A global city may welcome wealthy foreign investors, because they can improve the country's economy, but at the same time, so can a labor group from the Philippines or Africa. The real problem comes with the numbers of migrants. Often wealthy immigrants come in small numbers while labor forces come in larger numbers. In larger groups support systems are easily created between members allowing for the continuation of culture and the rejection of complete assimilation. Mary Crain discusses in her article “Culture, Power, Place: Explorations in Critical Anthropology” about locals in El Rocio, Spain, who feel that they are losing their local traditions of a spiritual pilgrimage to tourists who have taken over the festival. Foreigners come in mass numbers in order to experience true culture, but are in essence destroying it with their very presence. This is a fear that poses a threat to the vernacular, but is an essential step in the creation of a global city.
Despite this distaste for the migrant, the world is globalizing and more and more flows of people will enter areas other than their prescribed state.

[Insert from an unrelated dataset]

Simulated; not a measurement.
{"material": "V₂C on ZnTe(110)", "family": "metallic compounds on III–V and II–VI semiconductors", "design": {"semiconductor": "ZnTe", "face": "(110)", "contact": "V2C"}, "name": "V₂C on ZnTe(110)", "semiconductor": "ZnTe", "semiconductor_face": "(110)", "contact": "V2C", "contact_structure": "relaxed from COD 1533881", "contact_space_group": "Pbcn", "spin": "none, so any magnetic order is left out", "terminating_element": null, "segregated_element": null, "method": "Periodic cells of alternating semiconductor and contact, each with two interfaces and its own orientation of the contact, which takes the strain. The learned potential PET-MAD chose each cell's endings and arrangement. Our DFT code then relaxed all but the semiconductor's middle in r²SCAN (PAW, 480 eV). A barrier joins r²SCAN's Fermi level to the bulk's HSE06 band edges through the electrostatic potential in that middle, with spin–orbit coupling in the valence edge. It and the interface energy are means of the cell's two interfaces. The interface energy is against the bulk semiconductor and the strained contact, whose strain energy is the learned potential's, at the chemical potentials given, which are in the middle of any range that is left free, and against the pure element for any added atoms. That with no reservoir has each cell at the potentials that favour it least, of those that the two crystals allow. A relaxation has settled once its forces are under 0.12 eV/Å and the next step promises under 0.03 eV, or once they are under 0.35 eV/Å and two steps have gained under 0.03 eV.", "check_against_measurements": {"summary": "This method failed its comparison with measurements on such contacts. Against 47 published barriers of cleanly laid contacts on III–V crystals, nearly all pure metals and two on an antimony-covered face, it was 0.30 eV off (root mean square), and 0.19 eV too low on average. The difference between two contacts on one crystal was 0.22 eV off, which is worse than the 0.17 eV of predicting none, though the difference between two semiconductors under one metal did beat that. These compounds, the ordered alloys and interface energies are unchecked. So these values are this method's, and aren't known to be a real contact's.", "properties": {}}, "notes": ["every interface is clean and at 0 K; the search lets the outer 3 to 4 Å of each crystal mix, which for a reactive metal can take up most or all of the contact, as that may be only 11 Å thick", "the search is short and can miss the lowest arrangement, and the barriers have no image lowering or band bending", "the k-mesh is shifted to leave out the zone's centre, so states at a band's very edge aren't sampled; a negative barrier means that the Fermi level lies in the band, and its size is rough", "VASP supplied the band edges' small steps from the k-mesh to the true extrema, and the spin–orbit shift", "the comparison with measurements above has no II–VI crystal; in a separate one, electron barriers on ZnS, ZnTe and CdTe were nearly 0.4 eV too low"], "caution": "Some of these results are doubtful; see the notes after them.", "electron_barrier_eV": 0.88, "hole_barrier_eV": 1.08, "hse06_band_gap_eV": 1.96, "interface_energy_J_per_m2": 1.51, "interface_energy_with_no_reservoir_J_per_m2": 2.17, "values_are": "means over the cells", "cells_without_a_result": 0, "barrier_standard_error_eV": 0.09, "barrier_standard_error_is": "from these cells' scatter", "chemical_potentials_against_the_elements_eV": {"Zn": -0.57, "Te": -0.57, "V": -0.45, "C": -0.9}, "cells": [{"contact_face": "(110)", "contact_strains_percent": [-0.2, -3.3], "area_angstrom2": 105.8, "formula": "C36Te53V83Zn48", "electron_barrier_eV": 1.06, "hole_barrier_eV": 0.9, "interface_energy_J_per_m2": 1.65, "rough_electron_barriers_at_the_semiconductors_upper_and_lower_faces_from_the_field_in_its_middle_eV": [1.26, 0.85], "k_mesh": [4, 2, 1], "largest_force_eV_per_angstrom": 0.164, "relaxation_settled": true, "thickest_mixed_layer_angstrom": 0.0, "contact_atoms": 119, "contact_atoms_over_3.6_angstrom_from_the_semiconductors": 72, "structure_from_the_learned_potential": {"lattice_angstrom": [[8.647, 0.0, 0.0], [0.0, 12.229, 0.0], [-1.363, -1.699, 40.363]], "species": ["V", "V", "V", "V", "V", "V", "C", "C", "C", "C", "C", "C", "C", "V", "V", "C", "C", "C", "C", "V", "V", "C", "V", "V", "V", "V", "V", "V", "V", "V", "V", "V", "V", "V", "V", "V", "Zn", "Zn", "Te", "Te", "Te", "Te", "Te", "Te", "Te", "Te", "Te", "Zn", "Zn", "Zn", "Zn", "Zn", "Zn", "Zn", "Te", "Te", "Te", "Te", "Zn", "Te", "Te", "Te", "Te", "Zn", "Zn", "Zn", "Zn", "Te", "Te", "Te", "Te", "Zn", "Zn", "Zn", "Zn", "Te", "Te", "Te", "Te", "Zn", "Zn", "Zn", "Zn", "Te", "Te", "Te", "Te", "Zn", "Zn", "Zn", "Zn", "Te", "Te", "Te", "Te", "Zn", "Zn", "Zn", "Zn", "Te", "Te", "Te", "Te", "Zn", "Zn", "Zn", "Zn", "Zn", "Te", "Zn", "Zn", "Te", "Te", "Te", "Zn", "Te", "Zn", "Zn", "Zn", "Te", "Te", "Zn", "Te", "Zn", "Zn", "Te", "Zn", "Te", "Te", "Te", "Te", "Te", "Te", "Te", "Zn", "Zn", "Zn", "V", "V", "V", "V", "V", "V", "V", "V", "V", "V", "V", "C", "V", "V", "V", "C", "V", "C", "V", "C", "C", "V", "C", "C", "C", "C", "C", "C", "V", "C", "V", "V", "V", "V", "V", "V", "V", "V", "V", "V", "V", "V", "V", "V", "V", "V", "V", "V", "V", "V", "V", "V", "V", "C", "C", "C", "C", "C", "C", "C", "C", "C", "C", "C", "C", "V", "V", "V", "V", "V", "V", "V", "V", "V", "V", "V", "V", "V", "V", "V", "V", "V", "V"], "cartesian_positions_angstrom": [[4.494, 6.868, -16.512], [8.394, 7.47, -16.49], [2.606, 3.401, -16.5], [5.515, 11.536, -16.501], [1.613, 10.949, -16.467], [7.392, 2.78, -16.463], [6.436, 1.041, -16.474], [3.556, 11.224, -16.466], [3.536, 5.137, -16.478], [6.44, 7.145, -16.448], [0.67, 9.207, -16.438], [0.672, 3.062, -16.394], [4.088, 2.449, -15.605], [5.019, 4.174, -15.593], [3.142, 0.718, -15.58], [4.093, 8.576, -15.536], [1.204, 6.511, -15.511], [6.974, 4.491, -15.51], [6.996, 10.592, -15.516], [6.029, 8.852, -15.518], [2.137, 8.233, -15.504], [1.202, 0.422, -15.477], [7.892, 0.106, -15.485], [0.259, 4.763, -15.46], [5.62, 1.546, -14.722], [2.786, 5.616, -14.677], [6.685, 6.279, -14.658], [3.788, 10.375, -14.66], [8.581, 9.702, -14.649], [0.94, 2.176, -14.519], [5.995, 10.93, -13.84], [6.928, 3.432, -13.831], [4.15, 7.584, -13.827], [0.315, 6.971, -13.813], [3.372, 2.875, -13.821], [1.287, 11.732, -13.74], [3.93, 0.234, -13.132], [0.896, 4.406, -13.009], [4.829, 5.037, -12.969], [7.452, 0.88, -12.879], [2.015, 9.136, -12.879], [6.752, 8.413, -12.852], [2.054, 1.628, -11.882], [8.611, 4.678, -10.055], [4.393, 10.866, -9.917], [0.035, 10.838, -9.838], [4.215, 4.673, -9.648], [2.078, 3.167, -9.523], [6.436, 3.441, -9.292], [2.221, 9.599, -9.279], [6.528, 9.554, -9.263], [0.014, 6.066, -7.653], [4.332, 12.21, -7.608], [0.015, 12.192, -7.577], [2.152, 7.644, -7.58], [6.49, 7.606, -7.569], [6.507, 1.517, -7.564], [2.151, 1.499, -7.534], [4.298, 6.124, -7.512], [0.0, 10.701, -5.405], [0.0, 4.586, -5.405], [4.324, 10.701, -5.405], [4.324, 4.586, -5.405], [2.162, 3.057, -5.405], [2.162, 9.172, -5.405], [6.486, 3.057, -5.405], [6.486, 9.172, -5.405], [2.162, 1.529, -3.243], [2.162, 7.643, -3.243], [6.486, 1.529, -3.243], [6.486, 7.643, -3.243], [4.324, 6.115, -3.243], [4.324, 0.0, -3.243], [0.0, 6.115, -3.243], [0.0, 0.0, -3.243], [4.324, 4.586, -1.081], [4.324, 10.701, -1.081], [0.0, 4.586, -1.081], [0.0, 10.701, -1.081], [6.486, 9.172, -1.081], [6.486, 3.057, -1.081], [2.162, 9.172, -1.081], [2.162, 3.057, -1.081], [6.486, 7.643, 1.081], [6.486, 1.529, 1.081], [2.162, 7.643, 1.081], [2.162, 1.529, 1.081], [0.0, 0.0, 1.081], [0.0, 6.115, 1.081], [4.324, 0.0, 1.081], [4.324, 6.115, 1.081], [0.0, 10.701, 3.243], [0.0, 4.586, 3.243], [4.324, 10.701, 3.243], [4.324, 4.586, 3.243], [2.162, 3.057, 3.243], [2.162, 9.172, 3.243], [6.486, 3.057, 3.243], [6.486, 9.172, 3.243], [2.162, 1.529, 5.405], [2.162, 7.643, 5.405], [6.486, 1.529, 5.405], [6.486, 7.643, 5.405], [4.324, 6.115, 5.405], [4.324, 0.0, 5.405], [0.0, 6.115, 5.405], [0.0, 0.0, 5.405], [6.447, 3.108, 7.498], [4.3, 4.621, 7.533], [6.499, 9.205, 7.525], [2.168, 3.07, 7.538], [0.037, 10.686, 7.588], [4.315, 10.685, 7.609], [8.637, 4.594, 7.609], [2.177, 9.08, 7.638], [6.424, 1.444, 9.565], [4.218, 6.231, 9.634], [8.648, 0.084, 9.659], [0.131, 6.26, 9.689], [2.21, 1.458, 9.676], [6.484, 7.692, 9.696], [4.298, 12.08, 9.885], [2.175, 7.804, 9.915], [6.662, 3.206, 11.407], [6.418, 9.58, 11.512], [4.536, 4.593, 11.644], [2.465, 3.105, 11.651], [0.233, 4.493, 11.876], [3.982, 10.61, 12.182], [8.11, 11.536, 12.213], [8.133, 8.138, 13.269], [2.674, 1.715, 14.088], [3.737, 6.735, 14.15], [6.558, 2.449, 14.15], [0.942, 10.599, 14.219], [5.676, 10.049, 14.242], [8.463, 5.734, 14.287], [3.497, 11.434, 14.942], [7.427, 12.171, 14.969], [6.252, 7.413, 15.028], [1.531, 7.947, 15.049], [0.545, 3.392, 15.079], [7.681, 9.263, 15.822], [4.805, 1.134, 15.82], [0.939, 0.509, 15.864], [1.995, 5.242, 15.88], [3.829, 8.744, 15.899], [6.623, 4.517, 15.953], [3.583, 4.35, 16.664], [1.567, 10.171, 16.666], [5.49, 10.773, 16.659], [2.586, 2.685, 16.682], [6.368, 6.342, 16.697], [8.349, 6.626, 16.712], [6.39, 0.27, 16.691], [4.407, 6.114, 16.725], [0.601, 8.405, 16.721], [3.51, 10.492, 16.715], [7.344, 2.003, 16.737], [0.633, 2.287, 16.738], [4.055, 1.683, 17.602], [6.933, 9.813, 17.64], [4.042, 7.824, 17.658], [1.193, 5.737, 17.664], [1.162, 11.866, 17.651], [7.855, 11.543, 17.657], [6.924, 3.705, 17.694], [0.235, 4.004, 17.682], [3.103, 12.166, 17.667], [5.994, 8.069, 17.681], [2.079, 7.493, 17.707], [4.948, 3.416, 17.735], [2.72, 4.836, 18.534], [5.592, 0.755, 18.498], [8.472, 8.907, 18.508], [6.585, 5.486, 18.54], [0.821, 1.395, 18.528], [3.704, 9.576, 18.522], [3.186, 2.129, 19.416], [6.073, 10.28, 19.436], [0.304, 6.202, 19.45], [7.068, 2.757, 19.462], [1.298, 10.911, 19.44], [4.19, 6.841, 19.447], [6.675, 7.672, 20.3], [0.903, 3.592, 20.301], [3.791, 11.75, 20.278], [4.803, 4.199, 20.308], [7.687, 0.118, 20.301], [1.921, 8.273, 20.296], [5.73, 5.93, 20.332], [8.611, 1.849, 20.33], [2.846, 10.007, 20.318], [2.845, 3.885, 20.322], [5.731, 12.041, 20.308], [8.613, 7.963, 20.322], [0.504, 5.293, 21.248], [3.386, 1.219, 21.218], [6.27, 9.368, 21.243], [6.272, 3.246, 21.252], [0.499, 11.404, 21.253], [3.392, 7.328, 21.242], [5.328, 1.507, 21.257], [8.21, 9.662, 21.27], [2.444, 5.589, 21.267], [7.196, 4.979, 21.275], [1.429, 0.902, 21.269], [4.315, 9.061, 21.265], [4.936, 6.419, 22.118], [7.813, 2.334, 22.134], [2.044, 10.493, 22.108], [0.162, 7.052, 22.123], [3.034, 2.97, 22.095], [5.93, 11.127, 22.106], [5.43, 3.689, 23.051], [8.302, 11.849, 23.082], [2.528, 7.77, 23.038], [0.622, 4.34, 23.051], [3.539, 0.261, 23.008], [6.409, 8.414, 23.051]]}, "structure_relaxed_in_r2scan": {"lattice_angstrom": [[8.647, 0.0, 0.0], [0.0, 12.229, 0.0], [-1.377, -1.733, 40.426]], "species": ["V", "V", "V", "V", "V", "V", "C", "C", "C", "C", "C", "C", "C", "V", "V", "C", "C", "C", "C", "V", "V", "C", "V", "V", "V", "V", "V", "V", "V", "V", "V", "V", "V", "V", "V", "V", "Zn", "Zn", "Te", "Te", "Te", "Te", "Te", "Te", "Te", "Te", "Te", "Zn", "Zn", "Zn", "Zn", "Zn", "Zn", "Zn", "Te", "Te", "Te", "Te", "Zn", "Te", "Te", "Te", "Te", "Zn", "Zn", "Zn", "Zn", "Te", "Te", "Te", "Te", "Zn", "Zn", "Zn", "Zn", "Te", "Te", "Te", "Te", "Zn", "Zn", "Zn", "Zn", "Te", "Te", "Te", "Te", "Zn", "Zn", "Zn", "Zn", "Te", "Te", "Te", "Te", "Zn", "Zn", "Zn", "Zn", "Te", "Te", "Te", "Te", "Zn", "Zn", "Zn", "Zn", "Zn", "Te", "Zn", "Zn", "Te", "Te", "Te", "Zn", "Te", "Zn", "Zn", "Zn", "Te", "Te", "Zn", "Te", "Zn", "Zn", "Te", "Zn", "Te", "Te", "Te", "Te", "Te", "Te", "Te", "Zn", "Zn", "Zn", "V", "V", "V", "V", "V", "V", "V", "V", "V", "V", "V", "C", "V", "V", "V", "C", "V", "C", "V", "C", "C", "V", "C", "C", "C", "C", "C", "C", "V", "C", "V", "V", "V", "V", "V", "V", "V", "V", "V", "V", "V", "V", "V", "V", "V", "V", "V", "V", "V", "V", "V", "V", "V", "C", "C", "C", "C", "C", "C", "C", "C", "C", "C", "C", "C", "V", "V", "V", "V", "V", "V", "V", "V", "V", "V", "V", "V", "V", "V", "V", "V", "V", "V"], "cartesian_positions_angstrom": [[4.482, 6.893, -16.542], [8.402, 7.485, -16.532], [2.611, 3.417, -16.583], [5.531, 11.533, -16.541], [1.616, 10.973, -16.552], [7.38, 2.8, -16.518], [6.434, 1.047, -16.521], [3.561, 11.233, -16.54], [3.518, 5.157, -16.537], [6.431, 7.164, -16.501], [0.68, 9.221, -16.511], 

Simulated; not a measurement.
{"formula": "Sb2F7", "space_group": "P2_1/m", "property": "band gap", "method": {"name": "HSE06, without phonons or spin–orbit coupling, but for the values that name the coupling", "program": "dft", "known_error": "In our tests on ten ionic halides to which it gave 4 to 6 eV, HSE06 was 1.1 to 2.6 eV narrower than the measured band gap."}, "notes": ["The change that spin–orbit coupling makes to the gap is from HSE06 made self-consistent with it.", "Coordinates of k are in the reciprocal axes of the conventional cell."], "values": {"band_gap_eV": 5.35, "gap_type": "indirect", "valence_top_at": "zone-boundary point k = (0.5, 0, 0)", "conduction_bottom_at": "Γ", "least_direct_gap_eV": 5.4, "least_direct_gap_at": "zone-boundary point k = (0.5, 0, 0)", "band_gap_with_spin_orbit_eV": 5.35, "least_direct_gap_with_spin_orbit_eV": 5.39}, "structure": {"cell": {"a": 4.664, "b": 10.726, "c": 10.687, "beta": 95.44}, "sites": [["Sb", "2e", 0.0788, 0.25, 0.4776], ["Sb", "2e", 0.6478, 0.25, 0.0795], ["Sb", "4f", 0.3055, 0.5608, 0.2274], ["F", "2e", 0.3424, 0.25, 0.624], ["F", "2e", 0.3667, 0.25, 0.935], ["F", "2e", 0.8087, 0.25, 0.3344], ["F", "2e", 0.8511, 0.25, 0.7868], ["F", "4f", 0.0905, 0.0091, 0.7829], ["F", "4f", 0.1367, 0.6246, 0.4476], ["F", "4f", 0.2434, 0.5803, 0.0414], ["F", "4f", 0.2955, 0.1241, 0.4062], ["F", "4f", 0.367, 0.129, 0.1512]], "relaxed_in": "r²SCAN+rVV10", "starting_structure": "a calculated one from the Materials Project"}, "ground_state": {"method": "r²SCAN+rVV10", "program": "dft", "energy_above_hull_meV_per_atom": 0, "band_gap_eV": 4.47, "band_gap_with_spin_orbit_eV": 4.47, "magnetic_order": "none"}, "run_times": {"this_property": ["HSE06 single point with band energies, 2 runs (36 atoms): 27 s (8 k-points, bands at 1 k-point) and 54 s (12 k-points, bands at 6 k-points) on 16 vCPUs (AMD EPYC).", "HSE06+SOC single point with band energies (36 atoms, 8 k-points, bands at 1 k-point): 5.3 min on 8 vCPUs (AMD EPYC).", "Together these used 64 vCPU-minutes."]}}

The locals' fear of losing their cultural identity while faced with these intruders is understandable but unrealistic as the global city emerges. Interestingly, Theodore Bestor suggests in his article “Supply-Side Sushi: Commodity, Market, and the Global City” that it is in these interactions that one can actually “find the local in the global.” After all how can one distinguish between the transnational and vernacular without first experiencing the other?